For many years mathematicians believed that, given a set of axioms, every
possible theorem in the given field can be proven to be either true or
false based on logical deduction from these axioms.
 
Goedel showed that this is not always the case (see the continuum
hypothesis). This implies that there are things in mathematics that cannot
be proven. This culminated in Goedels incompleteness theorem, which is
considered by many mathematicians as a severe throwback in maths.
 
Regards,
Stuart
peteolcott <Here@Home>: Sep 09 09:57AM -0500

On 9/8/2019 1:06 AM, Dhu on Gate wrote:
 
> Since this is unreadable by peons, I can only speculate,
> but provably unprovable sounds like a useless tautology.
 
> Dhu
 
The entire body of conceptual knowledge is specified as relations
between finite strings: {axioms, rules-of-inference, axiom schemata}.
 
Formal proofs to theorem consequences specify provable and true
concurrently.
 
--
Copyright 2019 Pete Olcott All rights reserved
 
"Great spirits have always encountered violent
opposition from mediocre minds." Albert Einstein
peteolcott <Here@Home>: Sep 09 10:01AM -0500

On 9/9/2019 4:30 AM, Stuart Redmann wrote:
> considered by many mathematicians as a severe throwback in maths.
 
> Regards,
> Stuart
 
https://en.wikipedia.org/wiki/Continuum_hypothesis
It turns out that the basis concept of cardinality is ill-formed.
All infinities are the same size.
 
The number of real numbers is the number of adjacent geometric
points on a number line, countable using integers.
 
--
Copyright 2019 Pete Olcott All rights reserved
 
"Great spirits have always encountered violent
opposition from mediocre minds." Albert Einstein
Keith Thompson <kst-u@mib.org>: Sep 09 01:30PM -0700

> "This sentence is unprovable" can be proven to be unprovable
> on the basis that its satisfaction derives a contradiction.
[...]
 
This has nothing to do with Prolog, Lisp, or C++, and probably
nothing to do with comp.ai.philosophy.

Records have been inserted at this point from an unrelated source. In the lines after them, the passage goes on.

N 4.856 0.925 14.484
N 8.088 0.92 14.479
N 3.239 3.738 14.48
N 6.47 3.737 14.475
N 9.724 3.753 14.479
N 4.854 6.539 14.474
N 8.099 6.546 14.486
N 11.342 6.547 14.485

One Zr vacancy (Ga18N54Zn18Zr17, charge -4), loosely relaxed in r2SCAN:
107
Lattice="9.7309 0 0 4.8655 8.4272 0 0 0 15.7991" pbc="T T T"
Zr 3.141 0.006 0.025
Zr 6.605 0.007 0.028
Zr 8.186 2.739 0.024
Zr 11.298 2.73 0.024
Zr 6.456 5.725 0.025
Zr 13.031 5.724 0.029
Zr 9.744 5.632 0.082
N 8.102 4.68 1.048
N 11.36 4.677 1.047
N 9.728 7.502 1.046
N 3.244 1.877 1.064
N 6.48 1.879 1.063
N 9.73 2.06 1.128
N 4.863 4.674 1.064
N 6.649 7.399 1.128
N 12.811 7.4 1.133
Ga 3.244 1.876 2.982
Ga 6.496 1.877 2.982
Ga 9.737 1.882 2.988
Ga 4.871 4.692 2.983
Ga 8.121 4.692 2.97
Ga 11.352 4.69 2.97
Ga 6.495 7.496 2.989
Ga 9.735 7.49 2.97
Ga 12.977 7.496 2.993
N 1.626 0.942 3.636
N 4.87 0.941 3.621
N 8.115 0.943 3.634
N 3.247 3.752 3.621
N 6.494 3.753 3.62
N 9.736 3.762 3.647
N 4.871 6.561 3.634
N 8.124 6.556 3.647
N 11.347 6.555 3.645
Zn 4.871 0.936 5.544
Zn 3.243 3.755 5.544
Zn 6.501 3.757 5.543
Zn 1.629 0.943 5.554
Zn 8.114 0.944 5.553
Zn 9.74 3.77 5.559
Zn 4.872 6.559 5.553
Zn 8.133 6.554 5.559
Zn 11.343 6.552 5.557
N 3.251 1.881 6.61
N 6.498 1.882 6.61
N 9.739 1.883 6.619
N 4.874 4.693 6.611
N 8.122 4.694 6.628
N 11.359 4.693 6.628
N 6.497 7.5 6.62
N 9.74 7.498 6.628
N 12.981 7.499 6.619
Zr 4.848 2.793 7.929
Zr 8.093 2.793 7.948
Zr 11.333 2.793 7.949
Zr 6.47 5.604 7.949
Zr 12.956 5.605 7.949
Zr 8.09 8.411 7.95
Zr 11.336 8.411 7.95
Zr 9.712 5.603 7.977
Zr 14.578 8.412 7.953
N 1.621 0.936 8.973
N 4.866 0.939 8.956
N 8.111 0.937 8.973
N 3.246 3.745 8.956
N 6.487 3.746 8.956
N 9.732 3.74 8.984
N 4.867 6.556 8.973
N 8.104 6.559 8.985
N 11.359 6.559 8.984
Ga 4.859 0.93 10.942
Ga 3.235 3.742 10.941
Ga 6.482 3.741 10.942
Ga 1.614 0.931 10.977
Ga 8.104 0.93 10.976
Ga 9.723 3.73 10.993
Ga 4.858 6.551 10.976
Ga 8.093 6.554 10.993
Ga 11.353 6.554 10.992
N 3.246 1.873 11.475
N 6.471 1.873 11.475
N 9.724 1.859 11.541
N 4.858 4.667 11.476
N 8.098 4.674 11.526
N 11.349 4.674 11.526
N 6.473 7.49 11.541
N 9.723 7.49 11.526
N 12.973 7.489 11.542
Zn 3.262 1.883 13.455
Zn 6.456 1.879 13.454
Zn 4.856 4.652 13.454
Zn 8.077 4.664 13.518
Zn 11.367 4.665 13.519
Zn 9.723 7.512 13.519
Zn 9.728 1.712 13.566
Zn 6.351 7.568 13.565
Zn 13.094 7.56 13.566
N 1.717 0.991 14.388
N 8 0.991 14.389
N 6.458 3.727 14.448
N 4.859 6.432 14.39
N 4.858 0.943 14.458
N 3.248 3.734 14.456
N 9.718 3.73 14.46
N 8.091 6.548 14.464
N 11.347 6.55 14.469
Zr 4.878 2.822 15.754

One Zr vacancy (Ga18N54Zn18Zr17, charge -3, atomic moments summing to 0.8 μB), loosely relaxed in r2SCAN:
107
Lattice="9.7309 0 0 4.8655 8.4272 0 0 0 15.7991" pbc="T T T"
Zr 8.182 2.743 0.03
Zr 6.457 5.723 0.026
Zr 13.025 5.73 0.041
Zr 11.472 8.423 0.043
Zr 11.297 2.75 0.062
Zr 9.743 5.634 0.075
Zr 8.022 8.419 0.061
N 8.102 4.681 1.045
N 11.362 4.681 1.049
N 9.732 7.504 1.048
N 3.247 1.877 1.068
N 6.48 1.873 1.065
N 9.732 2.046 1.125
N 4.86 4.677 1.066
N 6.64 7.406 1.129
N 12.818 7.404 1.137
Ga 3.244 1.876 2.999
Ga 6.496 1.876 2.998
Ga 9.737 1.879 3
Ga 4.87 4.693 2.998
Ga 8.119 4.691 2.978
Ga 11.351 4.69 2.987
Ga 6.493 7.498 3.002
Ga 9.734 7.49 2.986
Ga 12.98 7.497 3.009
N 1.627 0.943 3.634
N 4.871 0.94 3.621
N 8.115 0.943 3.632
N 3.247 3.752 3.621
N 6.494 3.752 3.618
N 9.735 3.761 3.641
N 4.871 6.561 3.632
N 8.121 6.555 3.641
N 11.348 6.556 3.642
Zn 4.871 0.935 5.549
Zn 3.243 3.754 5.549
Zn 6.5 3.756 5.547
Zn 1.629 0.943 5.557
Zn 8.115 0.943 5.556
Zn 9.739 3.77 5.559
Zn 4.872 6.56 5.556
Zn 8.132 6.554 5.56
Zn 11.342 6.552 5.56
N 3.25 1.881 6.606
N 6.497 1.881 6.605
N 9.739 1.883 6.614
N 4.874 4.693 6.606
N 8.121 4.694 6.621
N 11.358 4.693 6.622
N 6.497 7.5 6.615
N 9.739 7.497 6.622
N 12.981 7.5 6.614
Zr 4.847 2.793 7.926
Zr 8.094 2.793 7.944
Zr 11.331 2.793 7.946
Zr 6.471 5.605 7.945
Zr 12.955 5.606 7.946
Zr 8.089 8.409 7.946
Zr 11.336 8.41 7.946
Zr 14.577 8.412 7.95
Zr 9.711 5.603 7.974
N 1.621 0.936 8.972
N 4.865 0.938 8.954
N 8.11 0.938 8.972
N 3.244 3.745 8.953
N 6.487 3.746 8.952
N 9.732 3.74 8.984
N 4.866 6.556 8.972
N 8.104 6.558 8.985
N 11.358 6.558 8.983
Ga 4.859 0.927 10.931
Ga 3.233 3.743 10.93
Ga 6.483 3.741 10.929
Ga 1.611 0.929 10.965
Ga 8.104 0.93 10.967
Ga 9.723 3.73 10.984
Ga 4.858 6.551 10.967
Ga 8.094 6.553 10.984
Ga 11.354 6.554 10.982
N 3.244 1.872 11.48
N 6.47 1.874 11.476
N 9.724 1.859 11.546
N 4.859 4.665 11.476
N 8.097 4.673 11.527
N 11.349 4.674 11.526
N 6.473 7.489 11.545
N 9.723 7.489 11.526
N 12.973 7.489 11.544
Zn 3.287 1.897 13.443
Zn 6.452 1.885 13.443
Zn 4.859 4.65 13.442
Zn 8.079 4.664 13.506
Zn 11.363 4.671 13.507
Zn 9.727 7.505 13.507
Zn 9.727 1.73 13.554
Zn 6.364 7.557 13.551
Zn 13.09 7.556 13.554
N 4.848 0.946 14.447
N 1.719 0.991 14.383
N 7.995 0.991 14.383
N 3.245 3.722 14.446
N 4.856 6.428 14.385
N 6.452 3.723 14.455
N 9.72 3.728 14.468
N 11.348 6.55 14.477
N 8.09 6.55 14.47
Zr 4.886 2.827 15.791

Please modify the
"Newsgroups:" header when posting followups -- or just don't post.
 
See comp.theory for the background of this discussion (it's probably
more than 90% of the content of that newsgroup).
 
--
Keith Thompson (The_Other_Keith) kst-u@mib.org <http://www.ghoti.net/~kst>
Will write code for food.
void Void(void) { Void(); } /* The recursive call of the void */
Mr Flibble <flibble@i42.removethisbit.co.uk>: Sep 09 09:38PM +0100

On 09/09/2019 16:01, peteolcott wrote:
> All infinities are the same size.
 
Nonsense. Infinity doesn't have a size by definition.
 
/Flibble
 
--
"You won't burn in hell. But be nice anyway." – Ricky Gervais
"I see Atheists are fighting and killing each other again, over who
doesn't believe in any God the most. Oh, no..wait.. that never happens."
– Ricky Gervais
"Suppose it's all true, and you walk up to the pearly gates, and are
confronted by God," Bryne asked on his show The Meaning of Life. "What
will Stephen Fry say to him, her, or it?"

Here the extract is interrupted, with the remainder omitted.